### WHAT IS REQUIRED:
Copy all lines below that use the word "variation".

### DATA FOR ANALYSIS:
□ □ □ □ □

First-principles data

When Sr2CoHfO6 (space group P4/mmm) is calculated with r2SCAN+U, the CIELAB lightness L* is 58, the a* is -5, the CIELAB b* is 9 and the CIE 1976 a,b chroma is 11.

We ran r²SCAN on LaNi4Ga6 (space group P-6m2) and found that its CIELAB lightness L* is 79, its a* is 3, its CIELAB b* is 8 and its CIE 1976 a,b chroma is 9.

DFT results

Ni6ZnP (R-3m) / r²SCAN / Drude plasma energy ħΩ_p 3.98 eV / rms Fermi velocity ⟨v_F²⟩^(1/2) 2.88 ×10⁵ m/s / ρ·λ 9.94 ×10⁻¹⁶ Ω m² / minimum unscreened plasma frequency 3.88 eV / largest intraband plasma frequency 4.17 eV / ρλ product along the best axis 9.69 ×10⁻¹⁶ Ω m²
YRh2PtB (No. 123) / r²SCAN / Drude plasma energy ħΩ_p 1.68 eV / rms Fermi velocity ⟨v_F²⟩^(1/2) 6.48 ×10⁵ m/s / ρ·λ 118 ×10⁻¹⁶ Ω m² / minimum unscreened plasma frequency 1.27 eV / largest intraband plasma frequency 1.85 eV / ρλ product along the best axis 99.2 ×10⁻¹⁶ Ω m²
Ba2Mg3Al (No. 166) / r²SCAN / Drude plasma energy ħΩ_p 3.28 eV / rms Fermi velocity ⟨v_F²⟩^(1/2) 3.87 ×10⁵ m/s / ρ·λ 19.6 ×10⁻¹⁶ Ω m² / minimum unscreened plasma frequency 3.12 eV / largest intraband plasma frequency 3.59 eV / ρλ product along the best axis 16.2 ×10⁻¹⁶ Ω m²
Ti4Zn3Al (No. 47) / r²SCAN / Drude plasma energy ħΩ_p 4.07 eV / rms Fermi velocity ⟨v_F²⟩^(1/2) 4.67 ×10⁵ m/s / ρ·λ 14.5 ×10⁻¹⁶ Ω m² / minimum unscreened plasma frequency 3.00 eV / largest intraband plasma frequency 4.68 eV / ρλ product along the best axis 11.3 ×10⁻¹⁶ Ω m²
MnRh5In4 (P4/mmm) / r²SCAN / Drude plasma energy ħΩ_p 3.91 eV / rms Fermi velocity ⟨v_F²⟩^(1/2) 6.35 ×10⁵ m/s / ρ·λ 22.8 ×10⁻¹⁶ Ω m² / minimum unscreened plasma frequency 3.47 eV / largest intraband plasma frequency 4.11 eV / ρλ product along the best axis 20.1 ×10⁻¹⁶ Ω m²
CaNiAsH2 (No. 194) / r²SCAN / Drude plasma energy ħΩ_p 4.78 eV / rms Fermi velocity ⟨v_F²⟩^(1/2) 7.07 ×10⁵ m/s / ρ·λ 15.5 ×10⁻¹⁶ Ω m² / minimum unscreened plasma frequency 4.04 eV / largest intraband plasma frequency 6.00 eV / ρλ product along the best axis 11.1 ×10⁻¹⁶ Ω m²
Ta5Ru6Sb (No. 71) / r²SCAN / Drude plasma energy ħΩ_p 3.27 eV / rms Fermi velocity ⟨v_F²⟩^(1/2) 3.25 ×10⁵ m/s / ρ·λ 16.0 ×10⁻¹⁶ Ω m² / minimum unscreened plasma frequency 2.29 eV / largest intraband plasma frequency 4.30 eV / ρλ product along the best axis 9.97 ×10⁻¹⁶ Ω m²
CaLaPdZn (F-43m) / r²SCAN / Drude plasma energy ħΩ_p 4.63 eV / rms Fermi velocity ⟨v_F²⟩^(1/2) 5.32 ×10⁵ m/s / ρ·λ 12.7 ×10⁻¹⁶ Ω m²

Simulation summary

Within r2SCAN, PmMg (#221) is found to have a density of 4.85 g/cm³, an energy above competing phases of -18 meV/atom and a states at Fermi level of 1.11 per eV per atom.
Li2Ta4O11 (R-3c) was studied in r2SCANh, where its static permittivity equals 47.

H6 Mn1 Na1 Sr1 (space group No. 216)
functional: r²SCAN
NN Mn–H separation: 1.65 Å
NN Na–H separation: 2.62 Å
NN Sr–H separation: 2.62 Å

Au1 Bi6 Pd3 Sb2 (space group No. 148)
functional: r2SCAN+rVV10
bandgap calculated with spin–orbit coupling (SOC): 0.00 eV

DFT results

PBEsol predicts that Pb2HfTiO6 (P4/mmm) (at 20 GPa) has a relative volume variation of -8.557 %.
PBEsol predicts that S2SnZr (R-3m, #166) (pressure: 2 GPa) has a relative volume variation of -3.610 %.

| formula | space group | theory | remark | result |
|---|---|---|---|---|
| Rh2CuGe | No. 123 | DFT-PBEsol | - | single-crystal elastic constant C13 192.5 GPa; single-crystal elastic constant C33 294.3 GPa; single-crystal elastic constant C44 104.6 GPa; VRH Poisson's ratio 0.357; longitudinal sound velocity vl (polycrystalline) 5.424 km s⁻¹; speed of sound (shear waves, polycrystal) 2.556 km s⁻¹ |
| Rb2AuCl | No. 160 | DFT-PBEsol | - | single-crystal elastic constant C13 10.09 GPa; single-crystal elastic constant C33 27.98 GPa; single-crystal elastic constant C44 9.25 GPa; VRH Poisson's ratio 0.314; longitudinal sound velocity vl (polycrystalline) 2.173 km s⁻¹; speed of sound (shear waves, polycrystal) 1.131 km s⁻¹ |
| Hf2CO | P4/mmm | DFT-PBEsol | - | single-crystal elastic constant C13 88.11 GPa; single-crystal elastic constant C33 586.1 GPa; single-crystal elastic constant C44 98.98 GPa; VRH Poisson's ratio 0.265; longitudinal sound velocity vl (polycrystalline) 5.657 km s⁻¹; speed of sound (shear waves, polycrystal) 3.200 km s⁻¹ |
| SrMgNiGa | R3m | DFT-PBEsol | - | single-crystal elastic constant C13 25.76 GPa; single-crystal elastic constant C33 43.09 GPa; single-crystal elastic constant C44 20.27 GPa; ħω_p (directional average) 4.437 eV; in-plane Drude plasma frequency 5.188 eV; c-axis Drude plasma frequency 2.284 eV |
| ZnIn2Se4 | P-42m | optB88-vdW+U | - | single-crystal elastic constant C13 30.24 GPa; single-crystal elastic constant C33 52.26 GPa; single-crystal elastic constant C44 27.99 GPa; VRH Poisson's ratio 0.281; longitudinal sound velocity vl (polycrystalline) 3.476 km s⁻¹; speed of sound (shear waves, polycrystal) 1.919 km s⁻¹ |
| CdHg3Zn4S8 | No. 156 | DFT-PBEsol | - | single-crystal elastic constant C13 48.00 GPa; single-crystal elastic constant C33 124.5 GPa; single-crystal elastic constant C44 19.93 GPa; VRH Poisson's ratio 0.348; longitudinal sound velocity vl (polycrystalline) 4.092 km s⁻¹; speed of sound (shear waves, polycrystal) 1.974 km s⁻¹ |
| ScGaAl2N4 | No. 111 | DFT-PBEsol | - | single-crystal elastic constant C13 151.5 GPa; single-crystal elastic constant C33 243.5 GPa; single-crystal elastic constant C44 109.5 GPa; VRH Poisson's ratio 0.313; longitudinal sound velocity vl (polycrystalline) 8.393 km s⁻¹; speed of sound (shear waves, polycrystal) 4.377 km s⁻¹ |
| Mo2PtNi | No. 139 | DFT-PBEsol | - | single-crystal elastic constant C13 201.2 GPa; single-crystal elastic constant C33 450.5 GPa; single-crystal elastic constant C44 159.4 GPa; ħω_p (directional average) 5.897 eV; in-plane Drude plasma frequency 6.146 eV; c-axis Drude plasma frequency 5.367 eV |
| Li2GaBSe4 | I-4 | DFT-PBEsol | - | single-crystal elastic constant C13 40.50 GPa; single-crystal elastic constant C33 57.87 GPa; single-crystal elastic constant C44 33.24 GPa; VRH Poisson's ratio 0.301; longitudinal sound velocity vl (polycrystalline) 4.208 km s⁻¹; speed of sound (shear waves, polycrystal) 2.244 km s⁻¹ |
| NbPd2Cu | No. 123 | HISS | doubtful: it relaxed to a cell whose proportions differ from the given one's by over 8% | single-crystal elastic constant C13 149.0 GPa; single-crystal elastic constant C33 227.8 GPa; single-crystal elastic constant C44 29.03 GPa; largest atomic spin magnetic moment 1.407 μ_B; VRH Poisson's ratio 0.394; longitudinal sound velocity vl (polycrystalline) 4.564 km s⁻¹ |
| LuCuO2 | No. 194 | DFT-PBEsol | - | single-crystal elastic constant C13 103.1 GPa; single-crystal elastic constant C33 320.2 GPa; single-crystal elastic constant C44 14.44 GPa; VRH Poisson's ratio 0.372 |
| ScZr2Mg | I-4m2 | DFT-PBEsol | - | single-crystal elastic constant C13 55.88 GPa; single-crystal elastic constant C33 113.2 GPa; single-crystal elastic constant C44 45.70 GPa; ħω_p (directional average) 3.216 eV; in-plane Drude plasma frequency 3.394 eV; c-axis Drude plasma frequency 2.827 eV |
Compound  Case  Theory  Remark  Core-level Zn 2p3/2 binding energy (from the vacuum level of the adsorbate-free surface, calibrated to one measured line) [eV]
clean surface of InGaZnO4 in the amorphous phase  Zn atom (bonded to 2 C, and to O and Zn of the surface) of intact adsorbed ZnEt2, at a coverage of 0.86/nm²  HSE06 ΔSCF on r2SCAN+rVV10 geometries  its lab check passed, but had no case like this; one small patch, and a learned potential made the glass; its calibration, in a metal, may not carry over; at best metastable, as a reacted form is lower  1028.04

- MgCd2O3 (Cmc21), Ag substituting for Cd, 1 in 12: LDA total magnetic moment per cell 1 Bohr magnetons, largest local spin magnetic moment μ_spin 0.347 Bohr magnetons
- ordered YTe0.5Se0.5 (R3m), substitutional chlorine on the selenium site (Cl(Se)), 1 in 7: HSE06 near-Fermi-level density of states (DOS, window half-width ≈ 0.4 eV) 0.372 states/eV per atom
- RhCoAs2P2 (Pc): r2SCAN0 calculated energy band gap 1.6 eV
- InZnGeAs3 (Cm): PBEsol θD from the mean sound velocity 282.3 K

First-principles data

When bulk As2Te3 (monoclinic, C2/m) is measured, the band gap is 1.0 eV (0 K). HSE06@PBE gives the (100) surface of α-As2Te3 in C2/m (13.9 Å film) a calculated lowest direct bandgap of 0.964 eV.
PBE0@PBE predicts that the (110) surface of SnSi3 in C2/m (7.7 Å film, hydrogen-capped) has a calculated lowest direct bandgap of 3.597 eV.
HSE predicts that the (010) facet of La2YScO6 in No. 8 (5.6 Å film) has a calculated lowest direct bandgap of 3.549 eV.
In experiments on AlP (F-43m), the smallest direct gap is 3.63 eV (zincblende, at zone centre, extrapolated to 0 K). HSE predicts that zinc-blende AlP in F-43m has a calculated lowest direct bandgap of 4.149 eV.
When bulk AlAs (F-43m) is measured, the smallest direct gap is 3.13 eV (Γ point). r2SCAN+rVV10 gives the (110) surface of zinc-blende AlAs in F-43m (4.1 Å film) a calculated lowest direct bandgap of 2.491 eV.
In the lab, bulk CuCl (F-43m) shows a band gap of 3.31 eV. HSE gives the (11-20) facet of wurtzite CuCl in No. 186 (9.3 Å film) a calculated lowest direct bandgap of 2.961 eV.
Measurements on bulk Ta2O5 (Amm2) find a band gap of 4.0 eV (powder, diffuse reflectance). HSE03 gives the (010) facet of Ta2O5 in No. 65 (6.5 Å film) a calculated lowest direct bandgap of 4.225 eV.
RPBE gives Mg5ZnO6 in No. 12 a calculated lowest direct bandgap of 4.078 eV.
Q: What does r2SCAN+U give for triclinic La$_4$Co$_3$MnO$_{12}$ (space group P$\bar{1}$, no. 2)?
A: The effective valence band density of states (300 K) is 1.4e+19 cm^-3, the energy separation to the next valence band of the same spin is 0.01 eV and the energy spacing ΔE between the α- and β-spin valence-band tops is 0.33 eV.

Q: What does r2SCAN give for trigonal GaAmTeO$_6$ (space group P$\bar{3}$1c, no. 163)?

□ □ □ □ □

### EXERCISE ANSWER:
PBEsol predicts that Pb2HfTiO6 (P4/mmm) (at 20 GPa) has a relative volume variation of -8.557 %.
PBEsol predicts that S2SnZr (R-3m, #166) (pressure: 2 GPa) has a relative volume variation of -3.610 %.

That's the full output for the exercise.